Action item:
Answer these from the passage on why TensorFlow and PyTorch haven't monetized.
(a) Which company does Ion name as providing some of the hosting for PyTorch right now?
(b) According to Ion, where are most of the Kubernetes developers still?
(c) How many very, very successful companies does Lukas say the person being asked started?

Excerpted passage:

━━━━━━━━━━━━━━━━━━━━━━━━━━━━━━

Why TensorFlow and PyTorch haven't monetized
Lukas:
Why do you think the popular deep learning frameworks, like TensorFlow and PyTorch, don't have something like that hosted in the cloud? Even though enterprises generally use them, that business model doesn't exist there.
Ion:
It's a great question. I can just...obviously this is hypothesis. For PyTorch, you have GridAI right now-
Lukas:
That's true.
Ion:
-providing some of the hosting. I think that these are coming from large companies — open sources from large companies — and these companies themselves are not interested to monetize. The way, for instance, probably Google thinks about TensorFlow, the monetization, is that TensorFlow and everything would work best on GCP, in particular using TPUs, and that's how they're going to monetize. The best place to train TensorFlow models which use Tensorflow is going to be GCP. The same with Kubernetes. It's hard for a company which doesn't have the creators of an open source to create a business, to...it's harder. If you don't have the creators of that particular open source part of the company, then it's just harder. You cannot orchestrate, you cannot develop in sync the open-source and the offering. I'm not aware about a huge success so far, of a company behind Kubernetes. But, how could you do that? Most of the Kubernetes developers are still with Google. So I think it has to have something to do with that. And the other thing is about...hosted offerings are more valuable when the solution is distributed, because then the value is to manage a cluster. As long as you run on only a single machine, the value is a little bit less. Now, of course, TensorFlow can run on different on a bunch of machines and so forth, and it's TensorFlow distributed. But I do think that these are the two things. One, most of the uses of PyTorch and TensorFlow are still on a single machine. And the second one, most of the developers of these open source libraries are still with these large companies like Google, Facebook. I may be wrong, but that's what I think are the differences, at least these are some differences.
Lukas:
Interesting.
Picking co-founders and other startup advice
Lukas:
I guess another question I wanted ask you — as someone who started these two very, very successful companies — do you think that the humans you picked as co-founders had anything to do with that? Was there something that you saw in them, or some commonalities between the co-founders that you picked that you think made them effective?

━━━━━━━━━━━━━━━━━━━━━━━━━━━━━━

Data:

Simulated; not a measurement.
{"formula": "AlCl3", "space_group": "C2/m", "property": "relaxed structure and ground state", "method": {"name": "revPBE+D3", "program": "dft", "in_general": "The crystal is relaxed with density functional theory in a plane-wave PAW code, using revPBE+D3, with spin. That is revPBE, a GGA functional, with the D3(BJ) correction for dispersion forces. DFT starts from a learned potential's guess (PET-MAD or PET-OMat) where that lies near the starting structure, and from the starting structure too where the guess goes far. A few collinear magnetic orders are tried wherever a moment survives, and the relaxation keeps the starting symmetry unless such an order lowers it. All this is at 0 K, for perfectly ordered crystals, without zero-point energy, spin–orbit coupling or a Hubbard U."}, "values": {"volume_Å3_per_atom": 21.99, "density_g_per_cm3": 2.52, "formation_energy_eV_per_atom": -1.648, "band_gap_eV": 5.17, "least_direct_gap_eV": 5.25, "magnetic_order": "none"}, "structure": {"cell": {"a": 5.921, "b": 10.25, "c": 6.112, "beta": 108.44}, "sites": [["Al", "4g", 0, 0.1666, 0], ["Cl", "4i", 0.2197, 0, 0.2312], ["Cl", "8j", 0.2482, 0.177, 0.771]], "relaxed_in": "revPBE+D3", "starting_structure": "a measured one from the Crystallography Open Database", "before_relaxation": {"space_group": "C2/m", "cell": {"a": 5.914, "b": 10.234, "c": 6.148, "beta": 108.25}, "sites": [["Al", "4g", 0, 0.1662, 0], ["Cl", "4i", 0.2147, 0, 0.2263], ["Cl", "8j", 0.2482, 0.1787, 0.7752]]}}, "measured": ["Measured at an unlisted temperature: a = 5.914 Å, b = 10.234 Å, c = 6.148 Å and β = 108.25° (Zhurnal Neorganicheskoi Khimii 37, 266, 1992; COD 1535669). The relaxed volume is 0.4% smaller. In the measured cell, the relaxed fractional coordinates put every atom within 0.04 Å of its measured place."], "notes_on_the_results": {"notes": ["Relaxed AlCl₃: space group C2/m, 8 atoms in the primitive cell, 21.99 Å³ per atom, 2.52 g/cm³", "Neighbours: Al has 6 Cl at 2.33 Å [AlCl₆ octahedron, angles 86 to 93°]. Cl1 has 2 Al at 2.33 Å (94° apart). Cl2 has 2 Al at 2.33 Å (94° apart). The shortest Al–Al distance is 3.41 Å.", "The strongest bonds, judged by their lengths, form layers, and the shortest contact between those is Cl–Cl at 3.64 Å.", "Formation energy: −1.648 eV per atom, from fcc Al (space group Fm-3m) and Cl₂ molecules.", "Magnetism: no moments survive from a start with parallel spins.", "Band gap (revPBE+D3): 5.17 eV, indirect, from the zone-boundary point k = (0, 1, 0) to the zone-boundary point k = (0.5, 0.5, −0.5). The least direct gap is 5.25 eV, at the zone-boundary point k = (0, 1, 0). Here k is in the reciprocal axes of the conventional cell."]}, "run_times": {"this_calculation": ["revPBE+D3 single point (8 atoms, 60 k-points, spin-polarised): 4 s on 4 vCPUs (AMD EPYC).", "revPBE+D3 relaxation (8 atoms, 60 k-points, 6 steps): 5 s on 4 vCPUs (AMD EPYC).", "revPBE+D3 relaxation (8 atoms, 240 k-points, 2 steps): 7 s on 16 vCPUs (AMD EPYC).", "revPBE+D3 single point with band energies, 2 runs (8 atoms, 60 k-points): 3 s (bands at 12 k-points) and 5 s (bands at 95 k-points) on 4 vCPUs (AMD EPYC).", "s-dftd3, D3 dispersion energies at several volumes (8 atoms): 1 s on 4 vCPUs (AMD EPYC).", "Together these used 3.1 vCPU-minutes."]}}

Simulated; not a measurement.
{"formula": "LiSrMoF6", "space_group": "P312", "property": "band gap", "method": {"name": "HSE06, without phonons or spin–orbit coupling", "program": "dft", "known_error": "In our one test on a magnet of a 4d or 5d metal HSE06's gap was about 2 eV wider than the measured one, and in 44 magnetic insulators of 3d metals it missed by 0.7 eV on average."}, "notes": ["The least direct gap is taken within one spin.", "HSE06's band edges were sought on its k-mesh, at points where the ground state's bands lie at or near their edges, and where its own levels pointed to a narrower gap. So a place that symmetry doesn't fix is usually taken from those bands, and is only rough.", "Excitations within a partly filled d shell can absorb light far below this gap.", "An atomic sphere holds only a third to three quarters of a 4d or 5d ion's spin.", "Coordinates of k are in the reciprocal axes of the conventional cell.", "The remaining notes are on the crystal's structure and ground state.", "The gap in r²SCAN+U may be too narrow, but a U on Mo or W can also open a gap in a crystal that is really a metal.", "r²SCAN+U can choose the wrong magnetic order, or give one to a crystal that really has none."], "caution": "The crystal's structure or ground state is in some doubt; see the notes after the results.", "structure": {"cell": {"a": 5.34, "c": 5.265}, "sites": [["Li", "1a", 0, 0, 0], ["Sr", "1d", "1/3", "2/3", 0.5], ["Mo", "1e", "2/3", "1/3", 0], ["F", "6l", 0.3308, 0.0222, 0.7865]], "relaxed_in": "r²SCAN+U (U = 2.7 eV on Mo)", "starting_structure": "a calculated one from the Alexandria database"}, "values": {"band_gap_eV": 4.57, "gap_type": "between opposite spins", "valence_top_at": "near k = (0, 0, 0.34)", "conduction_bottom_at": "Γ", "least_direct_gap_eV": 4.84, "least_direct_gap_at": "Γ", "sizes_of_the_largest_moments_within_atomic_spheres_μB": {"Mo": 1.75}}, "ground_state": {"method": "r²SCAN+U", "program": "dft", "energy_above_hull_meV_per_atom": 4, "band_gap_eV": 4.72, "magnetic_order": "ferromagnetic", "kind_of_order_is_decided_in_this_method": false}, "notes_on_the_results": {"notes": ["The valence top is in the majority spin, and the conduction bottom in the other.", "The remaining notes are on the crystal's structure and ground state.", "The magnetic order is undecided, since the lowest states are too close to rank with confidence.", "The gap depends on the order: in r²SCAN+U and on the same k-points, another state, with opposed spins and no net moment, has a gap that is 0.14 eV wider."]}, "run_times": {"this_property": ["HSE06 single point with band energies (9 atoms, 4×4×4 k-mesh, bands at 3 k-points, spin-polarised): 49 s on 16 vCPUs (Intel Xeon).", "PBEsol+U single point (9 atoms, 3×3×3 k-mesh, spin-polarised): 9 s on 4 vCPUs (Intel Xeon).", "HSE06 single point (9 atoms, 4×4×4 k-mesh, spin-polarised): 23 s on 16 vCPUs (Intel Xeon).", "Together these used 20 vCPU-minutes."]}}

━━━━━━━━━━━━━━━━━━━━━━━━━━━━━━

Your solution:
(a) GridAI
(b) With Google
(c) Two